Occupational Pension Schemes: Trustees’ Responsibilities


Occupational pension schemes require the establishment of a trust to gain tax advantages and ensure that the scheme’s assets are separate from those of the employer. This factsheet outlines the main responsibilities of occupational pension scheme trustees. If your business is in the Nottingham area, we at AHACCOUNTANTS can provide you with advice on the accounting and audit requirements of your scheme.

Many employers offer their staff the opportunity to save for retirement through an occupational pension scheme. Employees who join the scheme need to have confidence that it is being managed effectively.

The role of pension scheme trustees is vital in ensuring that the scheme is run honestly, efficiently, and in the best interests of the members. Below are the primary responsibilities of occupational pension scheme trustees.

Background

The Pensions Act 1995 brought significant changes to the management of occupational pension schemes, with further amendments made by the Pensions Act 2004. This led to the establishment of The Pensions Regulator (TPR) as the UK regulator for work-based pension schemes.

TPR has several key objectives:

  • Protecting the benefits of members of work-based pension schemes.
  • Promoting and improving understanding of the good administration of these schemes.
  • Reducing the risk of situations that may lead to compensation claims from the Pension Protection Fund.
  • Maximizing employer compliance with duties introduced by the Pensions Act 2008.
  • Minimizing any adverse impacts on sustainable growth for employers related to regulatory functions.

TPR has three core powers:

  1. Investigating schemes to gather information that helps identify and monitor risks.
  2. Correcting identified problems.
  3. Acting against avoidance to ensure employers fulfill their pension obligations.

TPR provides crucial guidance for those involved with pension schemes, including trustees, auditors, and actuaries, available on its website.

Pension Scheme Classification

Employers can enhance retirement benefits for employees through various schemes, including:

  • Occupational schemes
  • Group personal pension schemes
  • Stakeholder schemes

Group personal pension schemes and stakeholder schemes are individual plans in members’ names, where the employer acts merely as an administrator and lacks accounting or audit requirements. In contrast, an occupational pension provides benefits to employees upon retirement or leaving the company and usually involves trustees.

The Role of Trustees

Most company pension schemes in the UK are set up as trusts for two main reasons:

  1. To secure tax advantages.
  2. To ensure the scheme’s assets remain separate from the employer’s assets.

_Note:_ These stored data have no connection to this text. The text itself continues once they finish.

r²SCAN run on ScSiGeTaO8 (I-4m2) finished: a-axis lattice constant = 6.557 Å, lattice parameter c = 6.053 Å, crystallographic density D_x = 5.802 g cm⁻³, average distance from each atom to its closest neighbor = 1.747 Å, d_min(Ge–first shell) = 1.733 Å, longest Ge–neighbour distance in the first coordination sphere = 1.733 Å
GGA-PBEsol run on Pd6Cu2Zn (Fmmm) finished: ΔE_f = -0.20 eV/atom
SevenNet-0 (machine-learned potential) run on La2MnPd3P4 (P-4m2) (remark: not the ground state) finished: Hill-averaged shear modulus G_H = 22.55 GPa, isotropic Young's modulus in the Voigt–Reuss–Hill (VRH) scheme = 62.32 GPa, elastic tensor component C11 = 121.7 GPa, elastic tensor component C12 = 85.71 GPa, elastic tensor component C13 = 64.80 GPa, elastic tensor component C33 = 118.0 GPa
r²SCAN run on FeIn5 (I4/mcm) finished: isotropic aggregate V_S = 1.706 km s⁻¹, Debye characteristic temperature from elastic data = 199.6 K
GGA-PBEsol run on CuGeSbSe (R3m), in the unit cell of CuGeAsSe finished: D(E) averaged from about 0.2 eV below to about 0.2 eV above E_F = 0.110 states/eV per atom
r2SCAN+rVV10 run on Mo2SnS2Se4 (P3m1) finished: computed bandgap energy = 0.00 eV
PET-OMat-S (machine-learned potential) run on CaScIn6 (P4/mmm) finished: elastic tensor component C44 = 21.47 GPa, Poisson's ratio ν_H in the Hill approximation = 0.315, longitudinal sound velocity v_l (polycrystalline) = 3.262 km s⁻¹, isotropic aggregate V_S = 1.696 km s⁻¹, Debye characteristic temperature from elastic data = 192.8 K
DFT-LDA run on Sc2Pt9Ga (P4/mmm) finished: V/N = 15.0 Å³/atom
HSE06+BSE run on Hf2TiSiO8 (P2/m), under 9 GPa finished: binding energy of the lowest Q = 0 exciton = 0.539 eV, n(589 nm) with excitonic effects = 2.198
r²SCAN run on Fe3Co2Pt (P-3m1), in the unit cell of Fe3Co2Ni finished: D(E) averaged from about 0.2 eV below to about 0.2 eV above E_F = 0.861 states/eV per atom, spin polarisation in the vicinity of the Fermi level = -70.30 %, largest single-site spin moment (m_max) = 3.023 μ_B
MACE-MPA-0+D3(BJ) (machine-learned potential) run on C8H10Se4 (P21) (remark: without LO-TO splitting) finished: highest-frequency Γ mode without LO–TO splitting = 3083 cm-1
SevenNet-l3i5 (machine-learned potential) run on ZrTiIr4Cu2 (P4/mmm), at 2 GPa (remark: doubtful: it relaxed to a cell whose proportions differ from the given one's by over 8%) finished: V/N = 14.8 Å³/atom
r²SCAN run on Ag8Al (I4/mmm) finished: V/N = 17.0 Å³/atom
HSE run on Pd3Ni3GeSi5 (P4mm) finished: bulk modulus B_0 = 172 GPa
HSE06+D3(BJ) run on NbPt4Se8Te2 (P3m1), at 0.5 GPa finished: computed bandgap energy = 0.00 eV
BLYP run on MnNi5Ag6 (Immm) finished: magnetization M = 0.43 μB/atom
HSE run on Ca2ScAg4Ge3 (P-4m2) finished: ΔE_f = -0.32 eV/atom
r²SCAN run on Pd4Cu3Sn2 (C2/m) finished: D(E) averaged from about 0.2 eV below to about 0.2 eV above E_F = 0.264 states/eV per atom
GGA-PBEsol run on Sr2Cu2HfSe5 (C2/m) finished: V/N = 22.5 Å³/atom
RS-DDH run on CuNbO3 (C2/m) finished: computed bandgap energy = 2.26 eV [experimental value: band gap 2.0 eV (approximate value)]
GGA-PBEsol run on CsCdAs3O6 (R3) finished: computed E_g^dir = 2.639 eV
r²SCAN run on antifluorite Mg2Ge, under uniaxial strain of +1% in the [001] direction finished: median of the optical transition energies = 3.222 eV, E_strain = 0.735 meV atom⁻¹, stress along the uniaxial loading direction (positive for tension) = 1.168 GPa
r2SCAN0 run on ZnAl4As4Se (R3m) finished: computed E_g^dir = 3.441 eV
HSE run on perovskite RbCaH3, (001) in-plane biaxial strain of +0.8% finished: effective mass of electrons = 0.49 m0
EAM (force field) run on Fe7Pt9 (I4/mmm) (remark: not the ground state; doubtful: it relaxed to a cell whose proportions differ from the given one's by over 8%) finished: V/N = 13.1 Å³/atom
WC run on W2CoPtNi2 (P4mm) finished: D(E) averaged from about 0.2 eV below to about 0.2 eV above E_F = 1.077 states/eV per atom, spin polarisation in the vicinity of the Fermi level = -36.76 %, largest single-site spin moment (m_max) = 1.351 μ_B
MS2 run on cubic Laves phase NbCo2 finished: D(E) averaged from about 0.2 eV below to about 0.2 eV above E_F = 1.411 states/eV per atom
r²SCAN run on ZrNbF6 (Fm-3m), in the unit cell of TiNbF6 (remark: doubtful: a missing or small moment may come from starting with too little spin, or none) finished: D(E) averaged from about 0.2 eV below to about 0.2 eV above E_F = 0.949 states/eV per atom
r²SCAN run on B2 VRu, under 16 GPa finished: D(E) averaged from about 0.2 eV below to about 0.2 eV above E_F = 1.419 states/eV per atom, average electron speed at the Fermi level = 3.474 10⁵ m/s
PET-OMat-S (machine-learned potential) run on ZnMnGe (P4/nmm) (remark: not the ground state) finished: elastic tensor component C44 = 39.42 GPa, Poisson's ratio ν_H in the Hill approximation = 0.296, longitudinal sound velocity v_l (polycrystalline) = 4.927 km s⁻¹, isotropic aggregate V_S = 2.650 km s⁻¹, Debye characteristic temperature from elastic data = 358.5 K
PET-OMat-S (machine-learned potential) run on LaYFe2CGe2 (Cm), -0.5% uniaxial strain along [100] finished: V/N = 17.2 Å³/atom
r²SCAN run on SrSiOSe2 (P212121), on the lattice of SrGeOSe2 finished: average distance from each atom to its closest neighbor = 2.090 Å, average nearest-neighbor distance at the 2-coordinate Si site = 1.662 Å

A trustee is a person or company that holds assets for the beneficiaries of the pension scheme, responsible for ensuring proper management and security of members’ benefits.

Trustees must be aware of their legal duties and responsibilities. They are required to have knowledge of pension and trust laws, scheme funding, and investment of scheme assets. They must also familiarize themselves with:

  • Pension scheme documents, including the trust deed and rules.
  • Statements of investment principles and funding principles.

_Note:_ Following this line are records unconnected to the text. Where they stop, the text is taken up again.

Ge$_{4}$SSe$_{2}$Te [R3m, No. 160] / PET-MAD-S 1.6 (machine-learned potential) / shear modulus (VRH average): 22.30 GPa / Hill-averaged Young's modulus: 54.19 GPa / c$_{11}$: 84.60 GPa / c$_{12}$: 23.79 GPa / c$_{13}$: 23.20 GPa / c$_{33}$: 26.30 GPa
W2RuCu [Cmmm] / PET-OMAD-S (machine-learned potential) / shear modulus (VRH average): 98.90 GPa / Hill-averaged Young's modulus: 264.5 GPa / VRH Poisson's ratio: 0.337 / isotropic aggregate V$_{P}$: 5.067 km s⁻¹ / speed of sound (shear waves, polycrystal): 2.510 km s⁻¹ / Debye temperature from elastic constants: 347.4 K
ZrNi$_{5}$As [P4/mmm, No. 123] / PET-OMat-S (machine-learned potential) / shear modulus (VRH average): 56.00 GPa / Hill-averaged Young's modulus: 150.6 GPa / c$_{11}$: 223.6 GPa / c$_{12}$: 132.9 GPa / c$_{13}$: 133.0 GPa / c$_{33}$: 211.9 GPa
NiGa$_{2}$S$_{4}$ [I-4, No. 82] / MACE-MPA-0 (machine-learned potential) / shear modulus (VRH average): 17.49 GPa / Hill-averaged Young's modulus: 45.40 GPa / c$_{11}$: 45.21 GPa / c$_{12}$: 30.83 GPa / c$_{13}$: 31.79 GPa / c$_{33}$: 62.47 GPa
KNa$_{2}$VO$_{4}$ [I-42m, No. 121] / vdW-DF3-opt2 / shear modulus (VRH average): 18.57 GPa / Hill-averaged Young's modulus: 49.02 GPa / c$_{11}$: 105.3 GPa / c$_{12}$: 24.28 GPa / c$_{13}$: 34.43 GPa
HgZnSSe [R3m, No. 160] / PET-MAD-S 1.6 (machine-learned potential) / shear modulus (VRH average): 20.27 GPa / Hill-averaged Young's modulus: 54.40 GPa / c$_{11}$: 86.06 GPa / c$_{12}$: 41.91 GPa / c$_{13}$: 39.34 GPa / c$_{33}$: 103.6 GPa
NiCu$_{2}$Zn [P4/mmm, No. 123] / PET-OMAD-S (machine-learned potential) / shear modulus (VRH average): 65.09 GPa / Hill-averaged Young's modulus: 171.8 GPa / c$_{11}$: 205.8 GPa / c$_{12}$: 140.6 GPa / c$_{13}$: 130.1 GPa / c$_{33}$: 212.6 GPa
Al$_{3}$Ga [Pm-3m, No. 221] / PET-OMAD-S (machine-learned potential) / shear modulus (VRH average): 23.20 GPa / Hill-averaged Young's modulus: 63.04 GPa / c$_{11}$: 98.35 GPa / c$_{12}$: 62.42 GPa / c$_{44}$: 27.53 GPa / VRH Poisson's ratio: 0.359
Ta3W5N8 [C2/m] / MACE-MPA-0 (machine-learned potential) / shear modulus (VRH average): 182.4 GPa / Hill-averaged Young's modulus: 481.3 GPa / highest phonon frequency at q = 0 for the cell used in the calculation: 600.3 cm⁻¹ / VRH Poisson's ratio: 0.319 / isotropic aggregate V$_{P}$: 6.595 km s⁻¹ / speed of sound (shear waves, polycrystal): 3.400 km s⁻¹
RbOsF$_{6}$ [R-3m, No. 166] / PBEsol / shear modulus (VRH average): 6.45 GPa / Hill-averaged Young's modulus: 16.82 GPa / c$_{11}$: 26.03 GPa / c$_{12}$: 11.96 GPa / c$_{13}$: 6.56 GPa / c$_{33}$: 26.38 GPa
Mg3ScAg4 [P4/mmm] / MACE-MPA-0 (machine-learned potential) / shear modulus (VRH average): 25.73 GPa / Hill-averaged Young's modulus: 67.42 GPa / c$_{11}$: 108.6 GPa / c$_{12}$: 23.11 GPa / c$_{13}$: 50.71 GPa / c$_{33}$: 68.66 GPa
Cs$_{2}$InCl$_{5}$ [I4mm, No. 107] / PBEsol / shear modulus (VRH average): 4.12 GPa / Hill-averaged Young's modulus: 10.89 GPa / c$_{11}$: 14.76 GPa / c$_{12}$: 7.05 GPa / c$_{13}$: 8.48 GPa
LuVS$_{4}$ [C2/c, No. 15] / SevenNet-0 (machine-learned potential) / shear modulus (VRH average): 21.02 GPa / Hill-averaged Young's modulus: 57.52 GPa / VRH Poisson's ratio: 0.368 / isotropic aggregate V$_{P}$: 4.465 km s⁻¹ / speed of sound (shear waves, polycrystal): 2.042 km s⁻¹ / Debye temperature from elastic constants: 254.8 K
LuSc3N4 [P4/mmm] / PET-OMAD-S (machine-learned potential) / shear modulus (VRH average): 159.8 GPa / Hill-averaged Young's modulus: 375.8 GPa / c$_{11}$: 417.9 GPa / c$_{12}$: 82.11 GPa / c$_{13}$: 83.49 GPa / c$_{33}$: 406.9 GPa
tetragonal PbTiO3 [P4mm] / r2SCAN / shear modulus (VRH average): 41.31 GPa / Hill-averaged Young's modulus: 103.6 GPa / c$_{11}$: 238.8 GPa / c$_{12}$: 104.3 GPa / c$_{13}$: 72.59 GPa / c$_{33}$: 41.61 GPa [experimental value: Young's modulus = 81 GPa (298 K), C11 = 235 GPa (perovskite, 300 K, Brillouin scattering), C12 = 97 GPa (perovskite, 300 K, Brillouin scattering), C13 = 70 GPa (tetragonal), C33 = 70 GPa (single crystal, Brillouin scattering)]
BaBSe$_{3}$ [P1, No. 1] / SevenNet-0 (machine-learned potential) / shear modulus (VRH average): 6.37 GPa / Hill-averaged Young's modulus: 16.89 GPa / VRH Poisson's ratio: 0.325 / isotropic aggregate V$_{P}$: 2.394 km s⁻¹ / speed of sound (shear waves, polycrystal): 1.219 km s⁻¹ / Debye temperature from elastic constants: 131.2 K
Cd$_{2}$Zn$_{3}$S$_{2}$Te$_{3}$ [R3m, No. 160] / PET-MAD-S 1.6 (machine-learned potential) / shear modulus (VRH average): 19.88 GPa / Hill-averaged Young's modulus: 52.59 GPa / c$_{11}$: 78.49 GPa / c$_{12}$: 34.10 GPa / c$_{13}$: 32.19 GPa / c$_{33}$: 92.54 GPa
InGaN2 [Cm] / r2SCAN / shear modulus (VRH average): 77.71 GPa / Hill-averaged Young's modulus: 201.0 GPa / highest phonon frequency at q = 0 for the cell used in the calculation: 651.9 cm⁻¹ / formation energy referenced to the P63mc phases of InN and GaN: 59.58 meV per atom / VRH Poisson's ratio: 0.293 / H$_{V}$ (empirical estimate): 11.73 GPa
ScNbO4 [P21/c] / SevenNet-0+D3(BJ) (machine-learned potential) / shear modulus (VRH average): 77.29 GPa / Hill-averaged Young's modulus: 204.8 GPa / highest phonon frequency at q = 0 for the cell used in the calculation: 791.5 cm⁻¹ / VRH Poisson's ratio: 0.325 / isotropic aggregate V$_{P}$: 8.044 km s⁻¹ / speed of sound (shear waves, polycrystal): 4.097 km s⁻¹
SnSi$_{2}$Ge$_{2}$O$_{9}$ [C2, No. 5] / HISS / shear modulus (VRH average): 52.87 GPa / Hill-averaged Young's modulus: 137.5 GPa / highest phonon frequency at q = 0 for the cell used in the calculation: 1125 cm⁻¹ / formation energy referenced to the C2 phases of SnGe$_{4}$O$_{9}$ and SnSi$_{4}$O$_{9}$: -14.67 meV per atom / VRH Poisson's ratio: 0.300 / isotropic aggregate V$_{P}$: 6.324 km s⁻¹
BeCd$_{3}$TeS$_{3}$ [R3m, No. 160] / GAM / shear modulus (VRH average): 21.07 GPa / Hill-averaged Young's modulus: 55.04 GPa / c$_{11}$: 77.80 GPa / c$_{12}$: 32.84 GPa / c$_{13}$: 29.81 GPa
BaAg$_{2}$GaSn [Imm2, No. 44] / PET-OMat-S (machine-learned potential) / shear modulus (VRH average): 14.97 GPa / Hill-averaged Young's modulus: 40.39 GPa / VRH Poisson's ratio: 0.349 / isotropic aggregate V$_{P}$: 3.059 km s⁻¹ / speed of sound (shear waves, polycrystal): 1.472 km s⁻¹ / Debye temperature from elastic constants: 166.2 K
Ba2Zn2AsSbF2 [P4mm] / PBEsol / shear modulus (VRH average): 23.52 GPa / Hill-averaged Young's modulus: 61.15 GPa / c$_{11}$: 98.22 GPa / c$_{12}$: 31.16 GPa / c$_{13}$: 36.78 GPa / c$_{33}$: 62.07 GPa
Rb$_{2}$CaMgAs$_{2}$ [P-4m2, No. 115] / SOGGA / shear modulus (VRH average): 14.70 GPa / Hill-averaged Young's modulus: 36.90 GPa / c$_{11}$: 53.38 GPa / c$_{12}$: 11.35 GPa / c$_{13}$: 15.09 GPa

A TPR code of practice outlines compliance requirements, and new trustees must complete training within six months of appointment.

Trustees’ Duties and Responsibilities

Trustees have critical duties, including:

  • Acting impartially, prudently, and in the best interests of beneficiaries.
  • Complying with the trust deed, scheme rules, and legal frameworks.

Key tasks include ensuring:

  • The employer pays contributions accurately and on time.
  • The correct benefits are paid punctually.
  • An annual report is prepared, including an auditor’s statement.
  • The pension fund is invested in line with the scheme’s principles.
  • Professional advisers are appointed as needed.
  • Accurate accounting records are maintained.
  • Members receive necessary information about the scheme and their benefits.
  • TPR receives required information for registration, annual return, and levy payment.

Reporting to TPR

Trustees have a legal duty to report significant breaches of law to TPR and notify them of particular scheme-related events known as “notifiable events.”

The Annual Report

Trustees must make an annual report available within seven months of the scheme year-end, which includes:

  • A trustees’ report with investment, legal, and administrative information.
  • Actuarial information (if applicable).
  • Governance information (if applicable).
  • Audited accounts and audit reports.

Following recent regulations, trustees of some schemes are now required to produce a Task Force on Climate-related Financial Disclosures (TCFD) report, with plans for broader expansion.

Trustees’ Liability

Trustees may be personally liable for any losses resulting from breaches of trust, such as:

  • Unauthorized acts under the trust deed and scheme rules.
  • Failure to perform duties under trust law or pension legislation.

Trustees may be protected from personal liability for losses caused by a breach, except in cases of actual fraud. Some employers may also provide indemnity insurance for trustees.